## The problem
Using the bear market article below, state how far down stocks are when the "Time to rebalance" story is best written.

## Source text
____

Tales to Be Told

Jonathan Clements

IF THIS TURNS OUT to be a major bear market, there will be a slew of articles to be written. It’s the negative correlation enjoyed by every financial writer: Even as our portfolios shrink, our potential for pontification soars.

But what if the market bounces back? It’s almost too painful to contemplate. Think of all the articles that won’t get written. If the past week’s rally continues, here are 10 stories that will have to wait for the next market downturn:

1. Don’t panic. To be sure, many of us ink-stained wretches—both here at HumbleDollar and elsewhere—have already churned out the ritual “keep calm and carry on” articles. It’s an underappreciated art form: You strive to sound intelligent as you warn that stocks could easily full much further—or, for that matter, go right back up.

2. Time to rebalance. This one is best written when stocks are off at least 20%. But deadlines are deadlines. We have to write something this week, so we’ll probably trot it out when the market is down a mere 11%.

3. She called it. There’s always some Wall Streeter—not necessarily female—who mutters “crash” before the crash occurs or, better still, actually moves clients’ money out of stocks and into Treasury bills. Our new goddess of market timing is swiftly hoisted onto a pedestal and thereafter her every pronouncement parsed by adoring investors, until her lack of clairvoyance becomes too obvious to ignore.

____

## Dataset excerpt
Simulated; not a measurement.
{"formula": "LaFeWO6", "space_group": "Pc", "property": "orbital make-up of the electronic states", "method": {"name": "r²SCAN+U (U = 2.5 eV on Fe and 3 eV on W), with Löwdin's projections of the states", "program": "our DFT code", "known_error": "In our tests on eleven compounds of Cr to Ni, VASP's U, which acts on other orbitals than our DFT code's, gave the d states 1 to 9 points more of the valence edge, in one made the lowest empty state another band's, and moved the d states' centre up by up to 0.4 eV and the anion's p down by up to 0.6 in the five where those were compared, while another choice of orbitals often changes a share by 10 to 60% of itself."}, "notes": ["Our DFT code projects the states on free atoms' orbitals, made orthogonal by Löwdin's method, and our own script averages over energy, so counts and shares are approximate.", "A shell's centre is the mean energy of the middle 80% of its filled states, over all its element's atoms, and its marks are the means around their 10% and 90% points. Its count includes its share of the bonds, so a formally empty shell has one too.", "What a shell has below the lowest energy that is counted, as in the 2s bands of N, O and F, is left out, so its count can be short.", "Energies are from the valence-band top, and states are counted down to −12 eV. A shell may have gaps between its marks, so its centre is a mean and needn't be a level. Weight in a distant band can pull a mark far out, and the centre too.", "The U lowers the filled states of the shell that it acts on and raises the empty ones, so these figures depend on its size.", "The shares of the highest filled and the lowest empty state are means over any states that are degenerate with them. Those within 0.3 eV can differ, since a flatter band nearby can outweigh that state.", "The rest of the states lies in shells that aren't named, such as most elements' outer s, or in no orbital, as between the atoms. Most metals' empty p shells aren't projected on, so their neighbours' counts and shares take in part of that weight.", "The d shell of La is wide enough to take in part of the neighbours' states, so its weight in the filled states can be too high.", "The f shell of La is empty in the free atom, so its count is mixed in from other states, and its weight in the filled states depends much on the projection.", "These states are calculated without spin–orbit coupling, which would split W 5d.", "The remaining notes are on the crystal's structure and ground state.", "In our tests on oxides, the gap in r²SCAN with a U missed measured ones by 0.5 eV on average, and was about as often too wide as too narrow.", "r²SCAN+U can choose the wrong magnetic order, or give one to a crystal that really has none."], "structure": {"cell": {"a": 5.471, "b": 5.506, "c": 9.476, "beta": 125.25}, "sites": [["La", "2a", 0, 0.2226, 0], ["Fe", "2a", 0.2465, 0.2531, 0.7495], ["W", "2a", 0.7444, 0.2577, 0.25], ["O", "2a", 0.0251, 0.0243, 0.2733], ["O", "2a", 0.4365, 0.4691, 0.2135], ["O", "2a", 0.4831, 0.0071, 0.7191], ["O", "2a", 0.5638, 0.2574, 0.0038], ["O", "2a", 0.9342, 0.2438, 0.4911], ["O", "2a", 0.9882, 0.4756, 0.7796]], "relaxed_in": "r²SCAN+U (U = 2.5 eV on Fe and 3 eV on W)", "starting_structure": "a calculated one from the Alexandria database"}, "values": {"filled_shells": {"La 5d": {"electrons_per_atom": 1.1, "centre_eV": -3.01, "lower_mark_eV": -5.2, "upper_mark_eV": -1.2}, "La 4f": {"electrons_per_atom": 0.2, "centre_eV": -1.95, "lower_mark_eV": -4.3, "upper_mark_eV": -0.5}, "Fe 3d": {"electrons_per_atom": 5.6, "centre_eV": -5.57, "lower_mark_eV": -6.9, "upper_mark_eV": -1.5}, "W 5d": {"electrons_per_atom": 2.9, "centre_eV": -4.23, "lower_mark_eV": -5.9, "upper_mark_eV": -2.6}, "O 2p": {"electrons_per_atom": 4.9, "centre_eV": -2.33, "lower_mark_eV": -5.1, "upper_mark_eV": -0.4}}, "shares_within_0.3_eV_of_the_valence_band_top_percent": {"O 2p": 93, "Fe 3d": 3, "La 5d": 1, "W 5d": 1, "La 4f": 1, "the rest": 2}, "shares_within_0.3_eV_of_the_conduction_band_bottom_percent": {"Fe 3d": 69, "W 5d": 17, "O 2p": 10, "La 5d": 2, "La 4f": 1, "the rest": 1}, "shares_of_the_highest_filled_state_percent": {"O 2p": 95, "Fe 3d": 2, "La 5d": 1, "La 4f": 1, "the rest": 1}, "shares_of_the_lowest_empty_state_percent": {"Fe 3d": 65, "W 5d": 20, "O 2p": 9, "La 5d": 2, "La 4f": 2, "the rest": 2}}, "ground_state": {"method": "r²SCAN+U", "program": "our DFT code", "energy_above_hull_meV_per_atom": 116, "magnetic_order": "antiferromagnetic"}, "run_times": {"this_property": ["Our DFT code, r²SCAN+U single point with density of states (36 atoms, 45 k-points, 490-point k-mesh for the density of states, spin-polarised): 7.8 min on 16 vCPUs (AMD EPYC)."]}}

____

## Reply to the task
At least 20%.